When The Straits Times visited the centre on a recent weekday, the lunchtime crowd appeared thin, apart from an influx of workers from nearby construction sites queuing up for economy rice.
As the sun set, however, it filled up with young families and people going home after work.
Mr Daniel Hong, 33, co-owner of the popular 12_45 Mookata stall, which serves Thai barbecue steamboat, said it gets an estimated 300 to 400 customers a day on weekends.
Minister of State for Trade and Industry Teo Ser Luck, Mayor for the North East District, said he has been working with Kopitiam since 2011 to get prices down, following residents' feedback.
Mr Teo, who made a Facebook post on Jan 7 hailing the centre's revival, said food centres like Kopitiam Square were "an integral part of heartlander life". "For me, it was not just a commercial but a social issue, and I wanted to work with the operators to provide for the needs in the community."
Ms Elim Chew, an entrepreneur who heads a panel set up by the Government in 2011 to rethink the way hawker centres operate, hoped this is a wake-up call. She said: "It is unhealthy to over-tender.

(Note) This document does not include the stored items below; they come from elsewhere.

First-principles data

Within HSE06+D3, a two-dimensional crystal of Li2H6PtO6 in P-3 (1 monolayer) is found to have a calculated Eg of 4.98 eV. A neutral Ti vacancy (site 1 of 2) in Ti2PdSi2 in C2/m (30-atom cell, from the pure elements) was studied in BEEF-vdW (remark: doubtful: it includes the strain energy of another functional's geometry), where its formation enthalpy equals 2.58 eV. A neutral Ag-on-Al antisite in Al4AgNiCo2 in Cmmm (periodic cell with 32 atoms) was studied in r2SCAN+rVV10, where its density of states within about 0.4 eV of the Fermi energy equals 0.433 states/eV per atom. Within HSE, a neutral missing Ru atom in AgRuO4 in C2/c (24-atom supercell, referenced to the pure elements) (remark: doubtful: it includes the strain energy of another functional's geometry) is found to have a formation enthalpy of 11.32 eV.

Simulation summary

We ran HSE06 with spin-orbit coupling on BiInS2 (P21/m) and found that its SOC-induced band gap narrowing (HSE06) is 0.00 eV.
Calculated properties

When MnVO3 in P-1, No. 2 is calculated with r²SCANh, the net magnetic moment μ is 0.00 Bohr magnetons per atom.
When VAu in P4/mmm is calculated with DFT (r2SCAN), the formation energy is -0.12 eV/atom.
We ran DFT (r2SCAN) on Mn3CoNi4 in C2/m and found that its formation energy is -0.05 eV/atom.
When LiB2C5N in Amm2, No. 38 is calculated with derived from diffusion Monte Carlo on cohesion (with LDA's fixed nodes) and from the RPA on formation and cohesion (on r²SCAN's orbitals), the cohesive-energy deficit in the random-phase approximation (RPA) is 0.38 eV/atom.
We ran DFT (r2SCAN) on Ta7Bi in Pm-3, No. 200 and found that its formation energy is 0.05 eV/atom.
We ran DFT (r2SCAN) on Mn2AlSn3Si3 in Cmcm, No. 63 and found that its density is 5.95 g/cm3, its E_hull (compound itself excluded from the hull) is 118 meV per atom, its cohesive energy is 3.83 eV/atom and its DOS at EF is 0.35 per eV per atom.
We ran DFT (r2SCAN) on PaNiAg4 in Cmcm and found that its formation energy is -0.08 eV/atom.
We ran DFT (r2SCAN) on GaAlBN3 in P1, No. 1 and found that its atomic volume is 10.0 Å³ per atom.
We ran r²SCAN+rVV10 on ScAg3Sb2 in P4mm, No. 99 and found that its formation energy is -0.35 eV/atom.
When La2Mg3N4 in P2_1/m, No. 11 (spin-paired calculation) is calculated with DFT (r2SCAN), the density is 4.87 g/cm3 and the cohesive energy is 4.66 eV/atom.
We ran r²SCAN+rVV10 on Cu3PdSbSe5 in P2_1, No. 4 and found that its net magnetic moment μ is 0.00 Bohr magnetons per atom.
We ran r²SCAN+rVV10 on Mo4Te3 in P21/m and found that its density is 7.29 g/cm3, its E_hull (compound itself excluded from the hull) is 64 meV per atom, its cohesive energy is 4.66 eV/atom and its DOS at EF is 0.41 per eV per atom.
When BiIn2O5 in P1 is calculated with r²SCAN+rVV10, the formation energy is -1.56 eV/atom.
When NiNb2N3 in P63/mcm is calculated with DFT (r2SCAN) (remark: the magnetic order is undecided), the highest magnetic moment on any atom is 1.49 μ_B, the saturation magnetisation μ_0M_s is 0.38 T, the absolute spin polarisation at the Fermi level is 47 % and the ferromagnetic stabilization energy relative to the lowest competing magnetic order is 0.0 meV per magnetic atom.
When Al2SeF4 in Cmmm is calculated with r²SCAN+rVV10, the net magnetic moment μ is 0.00 Bohr magnetons per atom.
We ran DFT (r2SCAN) on Mn2Ga in P6_3/mmc, No. 194 and found that its highest magnetic moment on any atom is 3.72 μ_B, its saturation magnetisation μ_0M_s is 0.00 T, its absolute spin polarisation at the Fermi level is 0.00 % and its ferromagnetic stabilization energy relative to the lowest competing magnetic order is -15 meV per magnetic atom. Measurements on Mn2Ga (D0_19, P63/mmc) find a saturation magnetisation of 0.201 T (300 K, sputtered film on Ru (0001)).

Calculated properties

compound	space group	system	functional	density of states within about 0.2 eV of the Fermi energy [states/eV per atom]	mean carrier speed at the Fermi energy [10⁵ m/s]	strain energy per atom [meV atom⁻¹]	uniaxial stress (+ tensile, − compressive) [GPa]
VNi	P21/m	+1.6% uniaxial strain along [010], other dimensions held	hybrid DFT (HSE06)	0.810	3.613	3.734	6.133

First-principles data

We ran GFN1-xTB (tight binding) on AlB3N3P (Imm2) and found that its hole mass (harmonic mean over directions) is 1.111 m_e.
We ran rigid-ion Morse (force field) on BaSrZr2O6 (P4/mmm) (+2% biaxial strain in the (001) plane) and found that its energy relative to the unstrained cell is 14.55 meV/atom and its mean in-plane stress, positive in tension is 7.576 GPa.
We ran DFT (PBE) on FeCoF4 (Cmmm, No. 65) (-2.4% [010] uniaxial strain, lateral dimensions fixed) and found that its magnetic moment is 0.2 μB per atom.
We ran DFT (PBE) on CuTaO3 (Cmcm, No. 63) (remark: without LO-TO splitting) and found that its highest zone-center phonon is 808 cm⁻¹.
Calculated properties

Q: What does r²SCAN+D3(BJ) give for NbW3S5Se3 (space group P3m1)?
A: The average DOS within approximately ±0.4 eV of the Fermi level is 0.203 states/eV per atom.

Simulation summary

Q: What does HSE06 give for a potassium hydride(001) slab in Fm-3m (thickness t = 22.4 Å) (remark: doubtful: the cell, or its vacuum, may be too small for this result)?
A: The computed direct band gap is 4.364 eV.

Q: What does vdW-DF-C09 give for Ga$_{2}$Al$_{2}$P$_{3}$Cl$_{3}$ in C2?
A: The computed direct band gap is 1.264 eV.

Task: estimate the HSE06 result for a Zn$_{2}$STe(11-20) slab in P3m1 (thickness t = 4.0 Å).
Answer: computed direct band gap 3.912 eV

Task: estimate the revTPSS result for a freestanding sheet of tungsten molybdenum telluride (WMoTe$_{4}$) in Cm (N = 2 layers).
Answer: computed direct band gap 0.954 eV

Q: What does HSE06 give for the (001) surface of hexagonal La2O3 in P-3m1 (18.1 Å film)?
A: The computed direct band gap is 5.546 eV.
Experiment gives La2O3 (C-form, Ia-3) an optical gap of 5.6 eV (film, onset of strong absorption, UV absorption edge).

Task: estimate the HSE06@PBE result for α-quartz germanium dioxide in P3$_{2}$21.
Answer: computed direct band gap 5.432 eV
In experiments on it, the band gap is 6.6 eV (hexagonal, quartz type).

Task: estimate the PBEsol result for the (010) surface of ScAl3N4 in Cm (8.0 Å film).
Answer: computed direct band gap 2.507 eV

Q: What does LDA give for cubic Cs3AlF6 in Fm-3m?
A: The computed direct band gap is 6.192 eV.

Q: What does PBE+D4 give for a zinc telluride(10-10) slab in P6$_{3}$mc (thickness t = 12.4 Å)?
A: The computed direct band gap is 0.463 eV.
Experiment gives bulk ZnTe (F-43m) a band gap of 2.39 eV (2 K).

Task: estimate the HSE06@PBE result for the (010) facet of indium gallium aluminum arsenide (In$_{2}$GaAlAs$_{4}$) in Cm (thickness t = 4.2 Å).
Answer: computed direct band gap 2.405 eV

Task: estimate the HSE06@PBE result for a Mg$_{2}$SnZn$_{3}$S$_{3}$Se$_{3}$(10-10) slab in P31m (thickness t = 18.1 Å).
Answer: computed direct band gap 1.936 eV

Task: estimate the LDA result for a Ga$_{3}$P$_{2}$As(010) slab in Imm2 (thickness t = 17.5 Å).
Answer: computed direct band gap 1.343 eV

Task: estimate the BLYP result for a β-tin nitride(0001) slab (thickness t = 8.6 Å) (remark: doubtful: the gap is so narrow that the bands may be crossed or inverted).
Answer: computed direct band gap 0.036 eV
Measurements on bulk Sn3N4 (γ, spinel, Fd-3m) find a band gap of 1.55 eV.

Task: estimate the r²SCAN result for a chalcopyrite copper gallium telluride(110) slab in I-42d (thickness t = 4.3 Å).
Answer: computed direct band gap 1.558 eV
Measurements on bulk CuGaTe2 (chalcopyrite, I-42d) find a band gap of 1.24 eV.

Q: What does r2SCAN+rVV10 give for a freestanding sheet of W$_{2}$SSe$_{3}$ in Pmn2$_{1}$ (N = 2 layers)?
A: The computed direct band gap is 1.456 eV.

Q: What does HSE06@PBE give for the (11-20) surface of MgCdZnTe3 in P3m1 (9.1 Å film)?
A: The computed direct band gap is 2.474 eV.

Rentals have to be affordable, so this can be passed down as affordable food for all, and as benefits for the larger community."
Residents such as retiree Deng Feng Lian, 65, welcomed the cheaper food. "It's very important to have a cheap place to fill your
stomach, especially for old people who don't work," she said.
Others, such as Mr Cliffven Tan, do not think prices have changed significantly, but eat at the centre for a lack of options.
Said the 26-year-old, who works at a publishing house: "Compass Point is always crowded and the Koufu food court in Compassvale Street is quite far. So I come once a week with my friend and eat at whichever stall that has the shortest queue."
Actor and comedian Henry Thia, 62, a Sengkang resident, said the wider array of cuisine and improved prices have made him a lunchtime regular. "It used to be really quiet here," he said in Mandarin. "Now when I come at night, there is no place to sit.
"I hope they will keep the prices low. A hawker centre must have prices for the public."